While catching up on transit related news of the last few days, I came across a brief but very interesting report. The report was about how, one of my old stomping grounds, Rockland County will begin analysis on whether it should withdraw from the MTA. Empire State News has more:
Rockland County has begun an effort to examine what it would take to withdraw from the MTA, subject to state legislation allowing it.
The county will conduct an analysis over the next six months and will include a number of items, including review and summaries of previous analyses of the costs and benefits of MTA service to Rockland, terms of current draft legislation that could authorize a withdrawal from the MTA; identifying financial resources and mechanisms that would be adapted to continue current regional transit services to Rockland; summary of operational and regulatory issues associated with withdrawal from the MTA; and identifying potential pros and cons associated with a pullout.

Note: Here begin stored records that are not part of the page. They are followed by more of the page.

| Crystal | Symmetry | System | Theory | Remark | Result | experiment |
|---|---|---|---|---|---|---|
| ordered Ge0.625Si0.375 | Cm | -1% uniaxial strain along [010] | AM05 | - | energy relative to the unstrained cell 1.030 meV/atom; uniaxial stress, positive in tension -1.480 GPa | - |
| SnBiSbTe4 | - | two-dimensional crystal | LDA (VWN) | - | theoretical band gap 0.6 eV | - |
| MoIr | R-3m | - | PW91 | - | formation energy -0.1 eV/atom | - |
| ordered HgS0.6Se0.4 | R3m | - | PET-MAD-S 1.6+D3(BJ) (machine-learned potential) | - | shear modulus (Hill average) 12.26 GPa; Young's modulus (Hill average) 34.14 GPa; elastic constant C11 70.57 GPa; elastic constant C12 47.51 GPa; elastic constant C13 39.19 GPa; elastic constant C33 82.69 GPa | - |
| BaRuN2 | R3m | - | r2SCAN+rVV10 | doubtful: it includes the strain energy of another functional's geometry | formation energy 0.2 eV/atom | - |
| Bi4AsO4I | C2/m | +1.5% uniaxial strain along [001] | DFT (r2SCAN) | - | volume 21 Å³/atom | - |
| HfGeO4 | P321 | at 0.5 GPa | MACE-MPA-0 (machine-learned potential) | - | volume 22 Å³/atom | HfGeO4 (I41/a) at ambient pressure: volume = 10.34 Å³/atom (diffraction) |
| SnO2 | P3_121 | - | r2SCAN+D3(BJ) | - | volume 16 Å³/atom | SnO2 (P42/mnm): volume = 11.91 Å³/atom (diffraction) |
| Cd2MgF6 | P-3m1 | - | GW (G0W0 from PBEsol) | - | theoretical smallest direct gap 6.791 eV | - |
| ordered GaP0.5Sb0.5 | R-3m | - | BLYP | - | theoretical band gap 0.0 eV | - |
| V2H | C222 | - | DFT (r2SCAN) | - | formation energy -0.2 eV/atom | - |
| SrFeNO2 | P4/mmm | - | DFT-PBE | - | formation energy -1.2 eV/atom | - |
DFT results

HSE12s run on Ga2SSe2 (Cm, no. 8), (010) surface, 11.3 Å thick finished: theoretical smallest direct gap = 2.816 eV
HISS+SOC run on Rb4KF5 (I4/mmm), (100) surface, 5.9 Å film finished: theoretical smallest direct gap = 6.656 eV
r2SCAN run on Sc4AgZn (P4/mmm, no. 123) finished: density of states within about 0.2 eV of the Fermi level = 1.471 states/eV per atom
r2SCAN run on GeTe, Se_Te in a sheet, 11.1% Se-doped (remark: doubtful) finished: electron affinity = 3.65 eV
HSEsol run on RbCuMnS2 (I-4m2, no. 119) finished: largest spin moment on one atom = 4.397 μB
r2SCAN run on HfZrVS6, Ta substituting for V in a sheet, 1 in 4 finished: net spin moment of the cell = 4 μB, largest spin moment on one atom = 1.312 μB
BEEF-vdW run on TiAl2 (P6_3/mmc, no. 194), (10-10) surface, 8.8 Å thick finished: work function = 4.26 eV
LDA run on Zn3N2 (Ia-3, no. 206), Co_Zn, on 1 of 24 sublattice sites finished: net spin moment of the cell = 3.074 μB, largest spin moment on one atom = 2.266 μB
PBEsol run on InBr2 (Pnna, no. 52), (001) surface, 5.2 Å thick finished: ionization potential = 6.33 eV
r2SCAN run on Ga2Al3N3P2 (R3m, no. 160), In_Al (next to 1 N), on 1 of 12 sublattice sites finished: density of states within about 0.4 eV of the Fermi level = 0.069 states/eV per atom
SOGGA11 run on RuGa (P4/mmm), neutral Ru-on-Ga antisite, under -1.5% of biaxial strain in the (001) plane, 32-atom cell, Ga-rich (remark: doubtful: it includes the strain energy of another functional's geometry) finished: defect formation energy = 1.96 eV
r2SCAN run on VPd3 (P6_3/mmc, no. 194), (0001) surface, 8.8 Å thick finished: density of states within about 0.2 eV of the Fermi level = 0.814 states/eV per atom, spin polarisation near the Fermi level = 46.55 %, largest spin moment on one atom = 2.097 μB
r2SCAN+SOC run on Nb2W8Mo (C2/m, no. 12), (001) surface, 20.5 Å thick finished: density of states within about 0.2 eV of the Fermi level = 0.543 states/eV per atom
LDA run on BaIrGe (P4/nmm), (100) surface, 8.4 Å film finished: theoretical band gap = 0.00 eV
HSE06+D3 run on ZrSnS4 (C2/c) finished: theoretical smallest direct gap = 1.893 eV, hole mass (harmonic mean over directions) = 0.975 m_e
PBEsol run on Cs2MoOF5 (I4mm, no. 107), (100) surface, 9.7 Å thick finished: largest spin moment on one atom = 0.504 μB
Within r²SCAN, PV [I4_1md] is found to have a total magnetic moment per atom of 0.00 μ_B/atom. Within the learned potential PET-MAD, at its own relaxed structure and not DFT's, WO3 [Cmcm] is found to have an equilibrium volume predicted by a machine-learned interatomic potential of 12.60 Å³/atom, a formation energy ΔEf with structures relaxed and evaluated by a machine-learned interatomic potential of -2.229 eV/atom and a machine-learned force field energy above the hull of competing phases at MLFF-optimised geometries of 81 meV/atom. When WO3 (P21/c) is measured, the volume is 13.22 Å³/atom (diffraction) and the formation enthalpy is -841 kJ/mol (298 K). Within r2SCAN+U, Ir3O20Ru2Si2Ti3 [Cmmm] (remark: the magnetic order is undecided) is found to have a highest magnetic moment on any atom of 0.31 Bohr magnetons, a magnetisation μ0M of 0.05 T, an absolute DOS spin polarization at EF of 27 % and an energy change from FM to the most stable non-FM ordering of -1 meV per magnetic atom. Within r²SCAN, FeP3Ru2 [Pnma] is found to have a highest magnetic moment on any atom of 1.65 Bohr magnetons, a magnetisation μ0M of 0.00 T, an absolute DOS spin polarization at EF of 0.00 % and an energy change from FM to the most stable non-FM ordering of -88 meV per magnetic atom. Within r2SCAN+rVV10, InSbSn [P3m1] is found to have a total magnetic moment per atom of 0.00 μ_B/atom. Fe3Co4 [C2/m] was studied in r²SCAN, where its shear modulus G equals 115 GPa and its elastic modulus equals 290 GPa. Al2WO6 [P42/mnm] was studied in r2SCAN+U, where its shear modulus G equals 146 GPa and its elastic modulus equals 364 GPa. Within r²SCAN, Nb8Se13Te3Ti2 [P3m1] is found to have a density ρ of 6.65 g/cm^3, a formation energy with respect to competing phases of 12 meV/atom, a cohesion energy of 4.90 eV/atom and a DOS at EF of 0.28 per eV per atom.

“The preliminary analysis will provide us with the basic information we would heed in advance of potential authorizing legislation,” said County Executive C. Scott Vanderhoef.
The analysis will cost about $52,000 and is expected to be completed by spring 2011. The study will be funded 80 percent with federal dollars, 10 percent with state money and the remainder paid by transportation dollars allocated to the county. No county tax funds will be used to pay for the study.
Rockland withdrawing from the MTA is the type of action that could send a massive shockwave throughout the region. If they were to successfully provide public transit without the MTA, what is to say other counties would not look to do the same?
While any potential withdraw would not happen for some time, it is an issue that the MTA can’t afford to ignore. It will be interesting to see a final report from the county next year.